Hannah Lavery is a writer, playwright and performer living in Edinburgh. Her works have been published in Gutter Magazine, The Scotsman Newspaper, 404 ink and more. In 2017, she published ‘Rocket Girls’, which explores the lives of a series of women and their fights to find and to use their voice, their power, and their freedom. Hannah was also chosen as a BBC Writers Room Scottish Voices 2020. She has been a featured poet at various spoken word nights and festivals including, Edinburgh International Book Festival.  ‘When Women Speak I Hear’ (2019), was edited by Hannah and was part of the Building Equality Book Project with Edinburgh Women’s Aid and Shakti Women’s Aid in collaboration with The Scottish Poetry Library, with the poems aiming to raise awareness of domestic abuse and to stand as a testament to the strength and courage of women.   

1) Rocket Girls (2017) 

https://search.nls.uk/permalink/f/sbbkgr/44NLS_ALMA21613506980004341 

2) When Women Speak I Hear: An Anthology of Poems from Nine Brave Women (2019):  

https://search.nls.uk/permalink/f/sbbkgr/44NLS_ALMA21612907370004341 


Kirsty Logan is a Scottish novelist, poet, performer, literary editor, writing mentor, book reviewer, and writer of short fiction. Kirsty lives in Glasgow. In 2013 the Association for Scottish Literary Studies selected Logan to be the recipient of Creative Scotland’s first Dr Gavin Wallace Fellowship, where she produced a collection of short fiction inspired by Scottish folklore.  She wrote her undergraduate thesis on retold fairytales, and her work has been broadcast on BBC Radio 4. Kirsty is a mentor at the Womentoring Project. 

1) The Gloaming (2018):  

https://search.nls.uk/permalink/f/1jc5lod/44NLS_NPLD_EBK018734247 

2) The Gracekeepers (2015): 

https://search.nls.uk/permalink/f/1jc5lod/44NLS_ALMA21490369850004341  

3) Things We Say in the Dark (2019): 

https://search.nls.uk/permalink/f/sbbkgr/44NLS_NPLD_EBK019497892  


Sally Magnusson is an Icelandic-Scottish broadcaster and writer.
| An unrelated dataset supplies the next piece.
0.7901, 0.9318], ["O", 0.9681, 0.1333, 0.9047], ["La", 0.8225, 0.9294, 0.7873], ["La", 0.2969, 0.5508, 0.8528], ["O", 0.9074, 0.4013, 0.7743], ["O", 0.6591, 0.008, 0.7994], ["O", 0.4643, 0.6416, 0.6912], ["Ti", 0.0946, 0.1709, 0.7183], ["O", 0.4263, 0.0593, 0.7701], ["O", 0.501, 0.9958, 0.6296], ["O", 0.8494, 0.6815, 0.6296], ["O", 0.6634, 0.3262, 0.9649], ["La", 0.6494, 0.5995, 0.6579], ["O", 0.3331, 0.1689, 0.9629], ["O", 0.178, 0.3269, 0.9645], ["O", 0.7001, 0.2416, 0.8475], ["O", 0.805, 0.6724, 0.7837], ["O", 0.8474, 0.7084, 0.9657], ["O", 0.7282, 0.6891, 0.9062], ["O", 0.9094, 0.5599, 0.8486], ["La", 0.6194, 0.207, 0.6564], ["O", 0.3115, 0.6262, 0.9653], ["O", 0.813, 0.922, 0.8426], ["O", 0.195, 0.6552, 0.686], ["O", 0.2075, 0.5895, 0.8], ["La", 0.6483, 0.9879, 0.8558], ["O", 0.2937, 0.3736, 0.8132], ["La", 0.0905, 0.3286, 0.7886], ["La", 0.0018, 0.6327, 0.6604], ["O", 0.0146, 0.3471, 0.8464], ["O", 0.6765, 0.3867, 0.6273], ["La", 0.4162, 0.8342, 0.6686], ["La", 0.2629, 0.1096, 0.7987], ["La", 0.397, 0.8349, 0.7892], ["O", 0.9783, 0.4982, 0.9628], ["O", 0.4662, 0.4849, 0.6296], ["La", 0.8038, 0.7191, 0.8622], ["O", 0.2381, 0.6603, 0.889], ["O", 0.1489, 0.3024, 0.6296], ["O", 0.6289, 0.8207, 0.9655], ["O", 0.0107, 0.4872, 0.6295], ["La", 0.9998, 0.6218, 0.8011], ["La", 0.0108, 0.3373, 0.9344], ["La", 0.2298, 0.863, 0.8644], ["O", 0.668, 0.8256, 0.633], ["La", 0.2284, 0.4556, 0.6657], ["O", 0.5376, 0.7362, 0.7605], ["La", 0.6618, 0.2291, 0.7918], ["La", 0.1533, 0.9724, 0.9343], ["O", 0.2862, 0.1085, 0.849], ["O", 0.7361, 0.7266, 0.7131], ["O", 0.2927, 0.3615, 0.8822], ["O", 0.0351, 0.099, 0.8073], ["O", 0.7724, 0.4811, 0.6876], ["O", 0.1833, 0.8541, 0.8083]]}, "definitions": "The barrier for holes is the channel's valence edge less the insulator's, and that for electrons is the insulator's conduction edge less the channel's. By our own rule, the glass's valence edge passes over one filled level for every 20 anions, which in oxides usually puts it 0.2 to 0.7 eV under the highest, and with nitrogen can put it further. Its conduction edge passes over up to as many empty levels that are spread over fewer than ten atoms.", "run_times": ["r²SCAN and HSE06 on the channel's crystal (8 atoms): 8 s on 16 vCPUs (Intel Xeon).", "melt, quench and vibrations of the glass with PET-MAD, 6 runs (92 atoms): 1,781 to 1,910 s each on 4 vCPUs (AMD EPYC).", "r²SCAN relaxation of the glass in the DFT code, 6 runs (92 atoms): 167 to 620 s each on 16 vCPUs (AMD EPYC).", "levels of the glass in the DFT code, once with HSE06 and twice with dielectric-dependent PBE0, 6 runs (92 atoms): 241 to 458 s each on 16 vCPUs (AMD EPYC, Intel Xeon).", "melt and quench of the insulator on the channel with PET-MAD, 10 runs (264 atoms): 790 to 2,253 s each on 16 vCPUs (AMD EPYC, Intel Xeon).", "r²SCAN relaxation of the stack in the DFT code, 10 runs (360 atoms): 262 to 537 s each on 16 vCPUs (Intel Xeon)."]}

She is the presenter of Reporting Scotland for BBC Scotland as well as Tracing Your Roots on BBC Radio 4. Her first adult novel, ‘The Sealwoman’s Gift’, is set in Iceland in the seventeenth century. Sally is the founder of the music and dementia charity Playlist for Life. Sally studied English Language and Literature at the University of Edinburgh. She has received Honorary degrees from several institutions: in 2009 a Doctorate of Letters from Glasgow Caledonian University, in 2015 an honorary degree from the University of Stirling and from the Open University in 2016. 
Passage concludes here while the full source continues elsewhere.